As my hon. Friend rightly pointed out, league tables are not always an accurate reflection of the quality of education that is provided in a specific course. We also know that students require a wider range of information on such matters as course quality, teaching intensity, contact hours and the cost of living, all of which are relevant to them. Information from the National Student Survey—involving about 300,000 final-year undergraduates each year since 2004—and the annual Higher Education Policy Institute surveys, undertaken with the Higher Education Academy, provide some insight. Clear priorities for university students were more hours of teaching, smaller teaching groups and better learning facilities, but there is little information for them on such matters. Some 75% thought that they probably, or definitely, did not have enough information about the way in which tuition fees are spent.
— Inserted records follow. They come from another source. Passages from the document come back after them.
Calculated properties

When cobalt replacing gallium (Co(Ga)) in InGaZnO4 in P2/m (Ga and Zn ordered in rows, charge +1, spin 3/2, about Cs symmetry, nucleus: Co with 5 O at 1.84 to 1.96 Å, part of the defect and with the most spin) is calculated with DD-PBE0 on HSE06 geometries (remark: transition-metal guests' couplings missed their lab check; the ground state is unsure; the orbital term is left out, and may be large), the one-third of the trace of the ⁵⁹Co hyperfine tensor is -141 MHz and the ⁵⁹Co dipolar hyperfine term A_dip (A∥ = A_iso + 2A_dip) is 77.5 MHz.
When magnesium replacing gallium (Mg(Ga)) in β-Ga2O3 (charge +1, spin 1, on the Ga site with 6 O at a mean 2.00 Å, about C1 symmetry, nucleus: O with 2 Ga at 1.90 Å and 1 Mg at 2.07 Å, 3.0 Å from the atom with the most spin) is calculated with DD-PBE0 on HSE06 geometries, the isotropic hyperfine parameter a for ¹⁷O is -37.2 MHz, the ¹⁷O anisotropic hfi parameter (A∥ − a)/2 is -45.4 MHz, the CQ(¹⁷O) is -6.93 MHz and the net unpaired spin inside the atomic Voronoi polyhedron is 0.574 electrons.
We ran scalar-relativistic LDA on a two-atom system of uncharged Ca and Ir in free space (lowest state found, E(AB) − E(A) − E(B)) (remark: not checked against measurements; lacks spin-orbit coupling, which matters here) and found that its potential energy of interaction with the atoms 1 Å apart is 134.1 eV, its potential energy of interaction with the atoms 1.1 Å apart is 81.03 eV, its potential energy of interaction with the atoms 1.2 Å apart is 48.17 eV, its potential energy of interaction with the atoms 1.3 Å apart is 27.42 eV, its potential energy of interaction with the atoms 1.4 Å apart is 14.36 eV and its potential energy of interaction with the atoms 1.5 Å apart is 6.292 eV.
We ran ωB97M-V/SMD//B3LYP-D4 on the second transition state in the aqueous cleavage of the Si-O bond of Si(OH)3-OPO(OH)2 (a cluster model of phosphosilicate glass) by H3PO4 (3 further explicit waters, etchant at 1 mol/L, associative path; at this point: Si-O breaks) and found that its Si(central)–O(leaving) Wiberg index is 0.28, its intrinsic atomic orbital partial charge on the central silicon atom is 1.90 e and its IAO charge on the leaving O is -0.98 e.
When the etch step (*CH2)(*O)2SiF + HF(g) + H2O(g) → (*CH2)(*O)SiF2 + *OH + H2O(g) (HF breaking the Si-O back bond, with H2O as the proton's relay; CH2 in place of one of the site's O neighbours) on α-cristobalite SiO2(101) at a single-silanol coverage of 4.9 groups/nm² (simulation cell of 1.63 nm²) is calculated with HSE06-D3(BJ)//r²SCAN+rVV10, the theoretical HOMO–LUMO gap of the thin slab before the step, including surface states is 7.75 eV, the pre-reaction highest occupied energy level of the slab with respect to vacuum is -9.10 eV, the energy of the lowest unoccupied state of the initial slab, referenced to vacuum is -1.35 eV, the theoretical energy gap Eg of the thin slab with its surface states at the transition state is 7.14 eV, the theoretical gap between the highest occupied and lowest unoccupied levels of the thin slab, surface states included, after the step and loss of any gaseous product is 7.50 eV and the position of the slab's highest occupied electronic level after the step and loss of any gaseous product (vacuum level set to zero) is -8.91 eV.
When a Pca2_1 HfO2 (001) slab in vacuum (6 cation layers) (polar axis [001], adsorbed species: OH⁻ (positive face) and H⁺ (negative face), 1 each per 26 Å²) is calculated with PBEsol on r²SCAN+rVV10 geometries (remark: not checked against measurements; sensitive to the arrangement of H), the vacuum level of the positively polarized surface relative to the negatively polarized surface is 0.11 eV.
We ran rev-vdW-DF2//r²SCAN+rVV10 on Al(NMe2)3 adsorbed on amorphous Al2O3 with 7.2 OH per nm² (coverage 0.90 per nm², intact) (remark: not checked against measurements; one small patch, and a learned potential made the glass; counts from the monomer, though the vapour can be largely dimers; the surface is metastable, as it has a lower form; at best metastable, as a reacted form is lower in r2SCAN+rVV10; a bond of the surface opens) and found that its adsorption energy E_ads (negative = exothermic) is -2.12 eV.
When O3(a) → O2(a) + O(a) on the Ru(10-11) facet is calculated with rev-vdW-DF2 (remark: this method missed its lab check; it probably has a faster way to split; no saddle, as the path falls straight to the products; a reactant or product has no intact minimum), the apparent activation energy along the proposed path, relative to the reactant in the gas phase is -4.23 eV.
When Mo bicrystal (bcc) with C interstitial at its asymmetric Σ27 (1 -4 1)/(-11 -4 5) boundary, 35.4° (site ranked 43 of 67 by stability with a machine-learned interatomic potential (1 = most stable), 0.79 solute atoms/nm²) is calculated with r²SCAN (remark: not checked against measurements), the segregation energy relative to the most stable bulk Mo site (negative = bound) is -0.56 eV.
When the reaction Ru(EtCp)(dmpd) → Ru(EtCp)* + dmpd* (Ru(EtCp)(dmpd) = (2,4-dimethylpentadienyl)(ethylcyclopentadienyl)ruthenium) at a full inhibitor layer of butylphosphonic acid (bound by BuPO3H2 → PC4H10O3* + ½ H2; 5.6 per nm²), less one molecule per cell, on bare TiN(100) (1.78 nm² cell, gas at 10 Pa) is calculated with transition-state theory on rev-vdW-DF2//r²SCAN+rVV10 (remark: not checked against measurements; a surface atom is drawn up, over an unknown barrier; from a constrained structure, not a true saddle; its electronic state is in doubt; the final products' energy is unknown; with estimated vibrations), the log10 of the net turnover frequency in s⁻¹ at 150 °C, neglecting competing reactions is -93.7, the log10 of the net turnover frequency in s⁻¹ at 250 °C, neglecting competing reactions is -76.1 and the log10 of the net turnover frequency in s⁻¹ at 350 °C, neglecting competing reactions is -64.1.
When the gas-phase reaction SnCl(NMe2)3 → SnCl(NMe2)2 + NMe2 is calculated with CCSD(T)//PBE0-D3(BJ) (remark: not checked against measurements; the program warned about an electronic state), the bond dissociation energy at 298 K (as an enthalpy) is 274.2 kJ/mol.
We ran HSE06 on r²SCAN geometries on an O atom (bonded to 2 Ga; to 2 Ga and 1 Zn without the defect; 2.51 Å from the defect) at an O vacancy holding two H (charge 0; as two H on metals; the missing O was bonded to 1 In and 2 Ga; nearest metals Ga at 1.8 Å, In at 2.1 Å, Ga at 2.5 Å, Zn at 3.3 Å and Ga at 3.4 Å) in amorphous InGaZnO_x (In/Ga/Zn molar ratio 2/3/1) (remark: such values missed their lab check; a learned potential made the glass) and found that its ¹⁷O quadrupolar coupling constant C_Q is 4.95 MHz.
We ran detailed balance with unit sticking on r²SCAN+rVV10//rev-vdW-DF2 on N(CH3)3 adsorbed on Cu(111) (remark: the same calculation in rev-vdW-DF2 missed its lab check on binding energies) and found that its log10 of the rate constant for desorption in s⁻¹ at 200 °C is 6.1, its log10 of the rate constant for desorption in s⁻¹ at 300 °C is 7.9 and its log10 of the rate constant for desorption in s⁻¹ at 400 °C is 9.1.
We ran PBE0-D3(BJ)//ωB97X-D3(BJ) on the gas-phase dissociative ionization e⁻ + RhMe(CO) → RhMe + CO⁺ + 2 e⁻ (remark: not checked against measurements; a ground state's spin is unsure) and found that its thermochemical onset at 0 K is 16.11 eV.
When the band of the Si-H stretch of SiH bonded to three Si (one mode per cell) at the reacting site before the step Si-H* + HfCl4 → Si-HfCl3* + HCl on H-passivated Si(111) surface with one H bonded to each top-layer Si (in-plane cell area of 1.2 nm²) is calculated with GGA-PBEsol (remark: not checked against measurements), the IR intensity per cell with the field normal to the surface is 12 km/mol.
When a Ga atom (neighbours O at 1.81, 1.84, 1.85 and 1.87 Å; nearest metal Zn at 2.99 Å) in amorphous InGaZnO_x (In/Ga/Zn molar ratio 1/3/2) (defect-free quenched configuration #4) is calculated with r²SCAN ΔSCF (remark: not checked against measurements; a learned potential made the glass), the Ga 2p XPS binding energy shift vs. the mean over Ga atoms in the defect-free film is -0.54 eV.
When the gas-phase dissociative ionization e⁻ + Al(CH2SiMe3)Cl2 → Al(CH2SiMe3)Cl + Cl⁺ + 2 e⁻ is calculated with ωB97M-V//ωB97X-D3(BJ) (remark: not checked against measurements), the thermochemical onset at 0 K is 18.18 eV.
When gaseous Mn(O2CH)2 (name: bis(formato)manganese) is calculated with B2GP-PLYP-D3(BJ)//ωB97X-D3(BJ) (remark: not checked against measurements; spin-contaminated), the ionization energy without geometry relaxation is 10.68 eV.
When the reaction AlCpI2* → AlI2* + (Cp)* on Al-terminated Al3Ti(110) is calculated with RPBE//rev-vdW-DF2, the energy barrier for the surface reaction from the adsorbed initial state is 0.45 eV and the energy of the activated complex relative to the reactant in the gas phase is -0.55 eV.
When the ligand transfer F* + HCl → Cl* + HF, which hands Cl to the added Zr atom (originally bonded to 6 F) on β-ZrF4(100) carrying one extra ZrF4 formula unit (surface area of 1.54 nm² per cell) is calculated with rev-vdW-DF2//r²SCAN+rVV10 (remark: not checked against measurements), the energy of adsorption before the reaction step (negative if bound) is -0.47 eV, the reaction energy from the separated reactants to the separated products is 0.38 eV, the energy of reaction from the isolated reactants to the adsorbed products, without desorption is -0.57 eV and the reaction energy of the product desorption step is 0.94 eV.
When sulfur replacing nitrogen (S(N)) in β-Si3N4 (isotropic average, defects of charge +1 at the N(2c) site on the C3 axis, excluding scattering by free carriers) is calculated with PBEsol (partly with r²SCAN force constants) + T-matrix and Boltzmann transport (remark: the same calculation in r2SCAN missed its lab check on dopants that give free carriers; the defect's scattering is probably a little low; this method makes the pure crystal's conductivity far too high; a defect's relative effect may be much too large), the defect concentration for a 10% reduction in lattice thermal conductivity at room temperature is 1e+19 cm⁻³ and the defect concentration for a 50% reduction in lattice thermal conductivity at room temperature is 2e+20 cm⁻³.
We ran rev-vdW-DF2//r²SCAN+rVV10 on the reaction I* + H* → HI(g) (recombinative desorption) at the two atoms of one dimer (Si-I and Ge-H) on otherwise clean Si(001)-2×1 (2.36 nm² cell) (remark: not checked against measurements) and found that its overall reaction energy, products separated is 2.26 eV.
We ran GGA-PBEsol on Zn/Zr co-doped rocksalt AlN with 8.33% Zn and 8.33% Zr on the cation sites (fully relaxed, single Al40Zn4Zr4N48 SQS) (remark: not checked against measurements) and found that its cell parameter a is 4.133 Å.
We ran LAK on r²SCAN geometries on an O atom (neighbours Ga at 1.85 Å (which has 3 O), Ga at 1.93 Å (5 O), Zn at 2.10 Å (4 O), Zn at 2.20 Å (4 O); 2.34 Å from the defect) at an O vacancy holding one H (charge 0; as H on metal; the missing O was bonded to 1 Ga and 3 Zn; nearest metals Ga at 1.7 Å, Zn at 2.1 Å, Zn at 2.1 Å, Zn at 2.5 Å and Ga at 3.2 Å) in amorphous Ga-Zn oxide (Ga:Zn = 1:5) (remark: not checked against measurements; a learned potential made the glass; this form is never the stable one in HSE06) and found that its ¹⁷O isotropic hfcc is -61.3 MHz, its smallest-magnitude principal value of the ¹⁷O hyperfine tensor is -48.5 MHz, its ¹⁷O hyperfine principal value (intermediate in magnitude) is -48.6 MHz and its principal value of A(¹⁷O) with the largest magnitude is -86.8 MHz.
We ran LDA on r²SCAN+rVV10 geometries on a free-standing ZrO2 slab (parent phase: non-polar orthorhombic Pbcn, orientation: (001), cation layers: 6) (indexed with a = 5.0 Å, b = 5.6 Å, c = 5.2 Å, coverage of 2 H2O per 28 Å² on each surface) (remark: not checked against measurements; the Pbcn crystal isn't quite a minimum; it may have no barrier to the lower form; sensitive to the arrangement of H; only metastable) and found that its absolute electrostatic potential energy difference between the vacuum regions on either side of the slab is 0.00 eV.
When the aqueous conversion of [Ce(O2)(H2O)6]²⁺ (dodecahedral, singlet, ligand bound by 2 O) to [Ce(O2)(H2O)7]²⁺ (tricapped trigonal prismatic, singlet, ligand bound by 2 O) (balanced by liquid water; ligand, in any protonation state: peroxide) is calculated with ωB97M-V/SMD//B3LYP-D4 with 12 explicit outer waters and a learned potential's vibrations (remark: not checked against measurements; unsure by about 10 kJ/mol), the ΔG°(25 °C) is 11.0 kJ/mol.
We ran LAK on r²SCAN geometries on a Ga atom (bonded to 4 O; 2.69 Å from the defect) at an O vacancy (charge +2; the missing O was bonded to 2 Ga and 1 Zn; nearest metals Zn at 2.1 Å, Ga at 2.7 Å, Ga at 2.9 Å, Ga at 3.3 Å and Ga at 3.3 Å) in amorphous In-Ga-Zn oxide (In:Ga:Zn = 1:2:1) (remark: such values missed their lab check; a learned potential made the glass; includes a lasting rearrangement of the glass) and found that its C_Q(⁷¹Ga) is -23.6 MHz.
When a free-standing (100) nanofilm (thickness 1.85 nm) of Ag in Fm-3m (9 ML thick) is calculated with RPBE on rescaled r²SCAN geometries (remark: not checked against measurements), the per-atom excess energy E_exc vs. bulk (0 K) is 0.075 eV per atom and the surface excess energy based on nominal area at 0 K is 0.61 J m⁻².
When wurtzite-type GaN with antimony substituted on 8.33% of the cation sites (fully relaxed, single Ga44Sb4N48 SQS) is calculated with GGA-PBEsol (remark: not checked against measurements; the gap is narrow, which makes responses unsure), the kt² is 0.0 %.
We ran rev-vdW-DF2//r²SCAN+rVV10 on the reaction HfCp2Cl2 → Hf(C5H5)2Cl* + Cl* (HfCp2Cl2 = dichlorobis(cyclopentadienyl)hafnium) on bare Pt(111) (1.07 nm² cell) (remark: not checked against measurements; its electronic state is in doubt) and found that its reaction energy before product desorption, relative to the separated reactants, with the surface annealed is -1.00 eV.
We ran PBE0-D3(BJ)//ωB97X-D3(BJ) on the gas-phase electron-impact dissociative ionization e + SFCl → SF⁺ + Cl + 2e (remark: not checked against measurements) and found that its thermochemical onset at 0 K is 12.93 eV.
When a hafnium interstitial (Hf(i)) in HfSi in Pnma is calculated with r²SCAN (remark: not checked against measurements; its lowest form is Hf on Si's site plus Si interstitial), the E_f,eff (300 °C, stoichiometric composition) is 8.04 eV and the complex binding energy for Hf on Si's site and Si interstitial (positive if bound) is 2.06 eV.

The National Student Survey records scores for assessment and feedback, which have traditionally been the area of student experience with the lowest satisfaction levels. Following focused effort by providers, the level is now running at 74%, up from 64% in 2008. However, one third of undergraduates paying higher fees in England believe that their course represents very poor, or poor, value for money.
As part of our drive for more transparency and better value for money for students, we are developing a teaching excellence framework. As we have already announced, we will set out our proposals in a Green Paper later in the autumn. That will help students to make good choices, and to have ready access to transparent information. We believe that the framework—as promised in our manifesto—will act as a driver of increasing quality by enabling students to make more informed choices on the basis of better information about teaching quality and outcomes, and incentivising the sector in respect of teaching excellence.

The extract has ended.